The impact on social brands
Pretty much anything goes in social media. That includes content, the very foundation of all social brands you can think of today. The bills could have major effects on the sharing features of sites such as LinkedIn, Twitter, Facebook, Amazon and YouTube to name but a few. If you consider that Facebook alone represents a quarter of the US online advertising spend with a community of more than 800 million active users, you can imagine the impact this would have on share of voice, demand and revenue generation in social media. Social media could be transformed from a quick and effective way to connect with businesses and audiences, to a conscientious process, where every post and link is checked to ensure it is not in violation of copyright laws (for more information, check out Clay Shirky’s video at TED).
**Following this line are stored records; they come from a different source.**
r2SCAN ΔSCF on r2SCAN+rVV10 geometries predicts that a surface O atom (bonded to H and Al, and to Si of the adsorbate; donating 2 H bonds to O; 0.3 Å above the adsorbate-free surface's top heavy atom) beside intact adsorbed SiH2Cl2 on hydroxylated (0001) surface of α-Al2O3 with a bridging OH density of 15.3 nm⁻² (coverage 0.73 per nm²) (remark: its lab check passed, but had no case like this; a bond of the surface opens) has an EB(O 1s) (adsorbate-free surface E_vac = 0, calibrated to one experimental line) of 537.06 eV, a XPS chemical shift of O 1s from the substrate component of 2.82 eV, an O 1s initial-state shift vs. the substrate line of 2.42 eV and a relaxation contribution to the O 1s chemical shift with respect to the substrate peak of 0.40 eV.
| formula | space group | system | functional | maximum change in position of a host atom [angstrom] |
|---|---|---|---|---|
| Ge2Si3C3Sn2 | P3m1 | neutral Li interstitial, 30-atom cell | DFT (PBEsol) | 0.126 |
| WMoS2Se2 | P-6m2 | neutral Se interstitial, 24-atom cell | PBE+D3(BJ) | 0.975 |
| Y5Pb3 | P6_3/mcm | neutral H interstitial (H_i), supercell of 32 atoms | r2SCAN meta-GGA | 0.028 |
| Au3Ag | C2/m | neutral H interstitial (H_i), supercell of 36 atoms | DFT (PBEsol) | 0.121 |
| InGaO3 | R-3 | neutral O self-interstitial (O_i), supercell of 40 atoms | DFT (PBEsol) | 0.627 |
| GaAlP2 | P-4m2 | neutral Ga self-interstitial (Ga_i), supercell of 32 atoms | DFT (PBEsol) | 0.118 |
| PbSnS2 | R-3m | neutral S self-interstitial (S_i), supercell of 28 atoms | DFT (PBE) | 0.954 |
| HfTiZr2O8 | I-42m | neutral O interstitial, 24-atom cell | DFT (PBEsol) | 0.792 |
| Fe3CoB4 | Amm2 | neutral C interstitial (C_i), supercell of 24 atoms | DFT (PBEsol) | 0.231 |
| Lu2TaNbO8 | P2 | neutral Cu interstitial, 24-atom cell | DFT (PBE) | 0.232 |
| zinc-blende InAs | F-43m | neutral As interstitial, 32-atom cell | DFT (PBEsol) | 1.375 |
| GaS (gallium(II) sulfide) | R-3m | neutral S self-interstitial (S_i), supercell of 28 atoms | PBE+D3(BJ) | 1.216 |
| Hf2ZrTiO8 | Pm | neutral Ti self-interstitial (Ti_i), supercell of 24 atoms | DFT (PBEsol) | 0.203 |
| LiInTe2 | P3m1 | neutral Te interstitial, 36-atom cell | DFT (PBEsol) | 2.243 |
| Mg7La | P4/mmm | neutral Mg self-interstitial (Mg_i), biaxially strained by +2% in the (001) plane, cell of 64 atoms | DFT (PBEsol) | 1.221 |
| In3Ga2AlAs6 | Cm | neutral O interstitial (O_i), supercell of 36 atoms | DFT (PBE) | 0.581 |
| Ga2BAs3 | Cm | neutral missing As atom (v_As) (next to 1 B), supercell of 30 atoms | DFT (PBE) | 0.589 |
| Ga2Al3As5 | Cm | neutral F interstitial, 30-atom cell | r2SCAN meta-GGA | 0.419 |
| Rb2SbBr6 | Fm-3m | neutral Br interstitial, 36-atom cell | DFT (PBEsol) | 1.210 |
| BiYO2Te | I4mm | neutral Y self-interstitial (Y_i), supercell of 25 atoms | DFT-LDA | 2.102 |
| LiAlO2 (lithium aluminum oxide) | P4_12_12 | neutral O self-interstitial (O_i), supercell of 32 atoms | DFT (PBEsol) | 0.878 |
| CaSbAsO6 | P312 | neutral missing O atom (v_O), supercell of 27 atoms | DFT (PBEsol) | 0.433 |
| HfZr3O8 | Amm2 | neutral missing O atom (v_O) (site 5 of 6), supercell of 24 atoms | DFT (PBEsol) | 0.077 |
| SnPtSSe3 | P3m1 | neutral Cu interstitial (Cu_i), supercell of 24 atoms | PBE+D3(BJ) | 0.345 |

Businesses would need to develop compliance structures and, potentially, find alternatives to current marketing techniques, such as monitoring business trends on Facebook, engaging thought leaders in conversation on Twitter and connecting with colleagues or business prospects via LinkedIn.
The impact on websites
SOPA and PIPA define copyright infringement loosely. If your website is considered to infringe copyright because of content you posted or other user-generated content, it is probable that online payment systems, search engines and internet service providers would no longer be able to service your website. This could leave businesses who do not comply with no search rankings and limited ability to transact online. However, despite the intention of SOPA and PIPA, the act would only be able to block the domain, not the IP address. This means copyrighted materials would still be easy to reach and download through the IP route (simply by typing a site’s IP address, instead of its domain name, in a browser).
The impact on marketing innovation
Faced with the compliance complications associated with a highly regulated web, entrepreneurs could become more cautious when rolling out new initiatives and developing new products. This is true for marketers too. Extra care and attention will have to be used when creating great content that will be shared across social media platforms.
The impact on client relationships
The consequences of SOPA and PIPA could put stress on client relationships and co-marketing agreements. Sharing content across sites will require extra caution. Imagine a scenario in which a client publishes some of your content on their site. If that content gets flagged for copyright infringement, the client’s site could be at risk of shutdown, creating a strain on contractual obligations and potentially damaging business relationships. Such regulations could make business and marketing partnerships with other companies a strenuous process.
These developments could transform the online marketing landscape as we know it. They could infringe upon freedoms we have taken for granted such as buyers’ ability to educate freely online and businesses’ ability to engage in social conversations.